United Airlines to Paris. Lufthansa to London. Shall we compare and contrast?
United Airlines
We took a short connecting flight from Hartford and left the country from Dulles, headed for Charles de Gaulle airport in Paris. Announcements on the ground and in flight were mostly in English, with some eventually repeated in French. A minority of the cabin crew sported flag pins indicating they could speak French if pressed. No other languages were available, apparently.
The food was about the worst the United States has to offer. The dinner entree was a nondescript chicken dish with rice, palatable but dull. It was accompanied by a bowl of iceberg lettuce and a container of gloppy ranch dressing, a roll that had been kept at the same cold temperature as the salad, rendering it inedible, brick-hard butter, some sort of plastic-wrapped brownie-like confection for dessert. The breakfast-time “snack” consisted of a sealed plastic pouch that held a container of flavored yogurt and a so-called pastry (held at the same cold temperature as the yogurt, of course) that was as inedible as the previous night’s dinner roll—and tasted even worse.

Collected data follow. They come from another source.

According to RPA@r²SCAN, GeSe (space group P6<sub>3</sub>/mmc) (at 2 GPa) has an enthalpy relative to the rocksalt structure of 84.16 meV/atom.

Computed values

α-calcium (110), film 11.7 angstroms in thickness by MEAM (force field) => surface energy 0.47 J/m^2
monoclinic SnSi7 (Pm, No. 6) by DFT-PBE => cell parameter a 7.935 Å, b 3.963 Å, c lattice constant 11.90 Å
monoclinic CoGe (C2/m), (100) surface, 11.6 Å film by DFT-PBE => surface energy 1.65 J/m^2
monoclinic SnHfSe2Te2 (Pm, No. 6) by r2SCAN+D3(BJ) => cell parameter a 6.617 Å, b 3.831 Å, c lattice constant 6.984 Å, ρ_calc 6.663 g/cm3, nearest-neighbor distance averaged over all atoms 2.731 Å, interaxial angle β in the conventional cell 90.53 degrees
tetragonal Hf2MgN3I (P4/mmm, No. 123) by PET-OMat-S (machine-learned potential) => elastic tensor component C44 30.86 GPa, Voigt-Reuss-Hill Poisson ratio ν_VRH 0.278, vL (polycrystal) 4.741 km/s, S-wave velocity of the polycrystalline material 2.628 km/s, elastic Debye temperature θD 352.4 K
orthorhombic iron diselenide (010), film 17.4 angstroms in thickness by r2SCAN+rVV10 (remark: doubtful) => conduction band minimum below the vacuum level 4.90 eV
CdS (P63/mmc), (11-20) surface, 7.6 Å film by vdW-DF-cx => conduction band minimum below the vacuum level 4.86 eV [measured: CdS (P63mc): electron affinity = 4.8 eV (single crystal, photoemission)]
monoclinic AgMo3 (P2/m, No. 10), neutral N_{i} center, 24-atom simulation cell, Mo-rich chemical potentials by DFT (r2SCAN) => formation energy E_f -0.71 eV
FeNi, (101) surface slab, approx. thickness: 10 Å, orientation: {111} (parent cubic basis), substitution: Al for outermost Fe by DFT-PBE => WF 4.71 eV
alpha-silicon nitride (P31c, No. 159), S_{N} center (site 4 of 4), 1 of 16 replaced by PBE+D3 (remark: doubtful: the moment doesn't fit the electron count, so bands are partly filled on this k-mesh) => total magnetic moment per cell 0.884 Bohr magnetons, largest single-site spin moment (m_max) 0.051 Bohr magnetons
orthorhombic vanadium(III) oxybromide (Pmmn, No. 59), two-dimensional structure, 1-layer slab by PBE+D3(BJ) => WF 4.94 eV
tetragonal hafnium germanate (001) (I4_1/a, No. 88), film 7.9 angstroms in thickness by DFT-PBEsol => ionisation energy 7.60 eV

DFT results

ordered Mg0.5Zn0.5GeO3 (space group #8) was studied in DFT-r2SCAN (remark: doubtful: it includes the strain energy of another functional's geometry), where its formation energy equals -2.05 eV per atom.

Within DFT-PBEsol, CsRbPb2Cl6 (space group P4/mmm) is found to have a formation energy of -1.53 eV per atom.

Pt2NCl (space group P-4m2) was studied in SCAN (remark: doubtful: it includes the strain energy of another functional's geometry), where its formation energy equals 0.26 eV per atom.

Within DFT-PBE, InCu2Sb (space group #187) is found to have a formation energy of -0.02 eV per atom.

Within SevenNet-0 (machine-learned potential), PdN6H12O4 (space group #12) (remark: doubtful: it includes the strain energy of another functional's geometry) is found to have a formation energy of -0.43 eV per atom.

Within MACE-MPA-0 (machine-learned potential), NbCrMo (space group #156) is found to have a formation energy of 0.08 eV per atom.

Within DFT-PBEsol, ordered In0.125Ga0.5Al0.375Sb (space group #160) is found to have a formation energy of -0.10 eV per atom.

ordered Mg0.5Zn0.5S0.25Se0.75 (space group #6) was studied in SevenNet-l3i5 (machine-learned potential), where its formation energy equals -1.01 eV per atom.

Within LAK, Co3NiCu3Hg (space group #187) (remark: doubtful: it includes the strain energy of another functional's geometry) is found to have a formation energy of 0.39 eV per atom.

Within DFT-PBE, ordered SrZr0.5Hf0.5O3 (space group #25) is found to have a formation energy of -3.33 eV per atom.

La2Cu2Ag (space group #127) was studied in DFT-PBE, where its formation energy equals -0.22 eV per atom.

BaSr2Sn3O9 (space group #123) was studied in MACE-MPA-0 (machine-learned potential), where its formation energy equals -2.34 eV per atom.

Within r²SCAN+rVV10, PbSn3O4 (space group #8) is found to have a formation energy of -1.30 eV per atom.

TaAs (tantalum arsenide) (space group #194) was studied in DFT-PBE, where its formation energy equals -0.46 eV per atom.

ordered ZnS0.6Se0.2Te0.2 (space group #21) was studied in revPBE+D3(BJ) (remark: doubtful: it includes the strain energy of another functional's geometry), where its formation energy equals -0.68 eV per atom.

Within DFT-PBE, PbTi2SnO6 (space group R32) is found to have a formation energy of -2.26 eV per atom.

Simulation summary

r2SCAN with spin–orbit coupling run on AgO₇SbSe₂ (Cmcm) finished: valence-band spin-splitting energy = 0.00 meV, VB spin-splitting coefficient α = 0.00 eV Å, magnitude of the conduction-band spin splitting = 0.00 meV, spin-splitting coefficient α_CB = 0.00 eV Å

{"formula": "Pb2TiO4", "sg": "P42/mbc", "xc": "r2SCAN with independent particles and HSE06's gap, at long wavelengths", "long-wavelength birefringence in the independent-particle approximation": 0.030, "zero-frequency IPA refractive index n(0)": 2.36}
{"formula": "Cu2ZnSiSeS3", "sg": "Cm", "xc": "Boltzmann equation in r2SCAN", "relative coherence contribution to the lattice thermal conductivity at room temperature (BTE, r2SCAN) [%]": 1.75, "lattice thermal conductivity anisotropy ratio κ_max/κ_min at room temperature (BTE, r2SCAN)": 1.15, "lowest principal lattice thermal conductivity at room temperature from the phonon Boltzmann equation with r2SCAN force constants [W/(m K)]": 6.38, "mean relative phonon linewidth at room temperature (BTE, r2SCAN) [%]": 2.47, "mean phonon thermal conductivity at room temperature calculated with the r2SCAN functional [W/(m K)]": 6.72}
{"formula": "Co4Be3Al", "sg": "Im-3m", "case": "(211)-oriented surface, non-spin-polarized", "xc": "r2SCAN", "E_surf [J m-2]": 3.04}
{"formula": "BaSrMgMoO6", "sg": "F-43m", "xc": "Meep, on r2SCAN with the gap of HSE06", "extinction ratio of the wire grid at 248 nm [dB]": 32.8, "WGP transmission T (λ = 248 nm) [%]": 45}
{"formula": "Lu2O2Te", "sg": "P-3m1", "xc": "r2SCAN", "bulk modulus [GPa]": 112}
{"formula": "SbN (antimony mononitride)", "sg": "P6_3mc", "case": "(11-20)-oriented surface", "xc": "r2SCAN", "E_surf [J m-2]": 0.01}
{"formula": "rhombohedral BaTiO3", "sg": "R3m", "xc": "QSGW with the vertex", "fundamental gap from vertex-corrected quasiparticle self-consistent GW [eV]": 4.74, "Eg^dir (QSGW + vertex) [eV]": 5.15, "experiment": "BaTiO3 (P4mm): band gap 3.1 eV (undoped, approximate); BaTiO3 (tetragonal, P4mm): smallest direct gap 3.05 eV (single crystal, 298 K, from k^2 extrapolation, optical absorption edge)"}
{"formula": "CaRh2O4", "sg": "P4_122", "xc": "r2SCAN", "mass density [g/cm3]": 6.04, "energy above the lowest-energy combination of other phases [meV per atom]": 71, "E_coh [eV atom⁻¹]": 5.05}
{"formula": "TiAg7Cd3Al3B4", "sg": "P3m1", "xc": "r2SCAN", "volume [Å^3/atom]": 14.8}
{"formula": "rhombohedral LaCuO3", "xc": "r2SCAN", "modulus of elasticity in shear [GPa]": 69, "Young's modulus of elasticity [GPa]": 184}
{"formula": "perovskite strontium hafnium sulfide", "sg": "Pnma", "xc": "HSE06", "computed Eg (direct) [eV]": 2.31}
{"formula": "RbB4N4", "sg": "P-6m2", "xc": "r2SCAN", "volume [Å^3/atom]": 19.9}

For the sake of the French nationals on board, I was embarrassed to be an American.
Lufthansa
From Charles de Gaulle, we proceeded by two short-hop flights to London on Lufthansa. Both of these flights were on full Boeing 737s, with flight times of about forty-five minutes each. Neither was at mealtime. Snacks only. Instead of soft drinks and peanuts or pretzels, as we would have been lucky to get in the United States, we were given freshly made sandwiches. One was an interesting, multi-grain, seeded bread, cream cheese, cucumber, lettuce, and tomato, all crisp. The other was a different interesting bread with a good German cheese, crisp lettuce, and a mayonnaise-based spread. Sandwiches, choice of beverages. (Just coffee? Would you like something else—water, perhaps? Still or sparkling? With ice?) All of this was done efficiently, without hurrying, and with a smile, by cabin crew fluent in a minimum of three languages.
Draw your own conclusions about the value of training, customer service, and customer communication.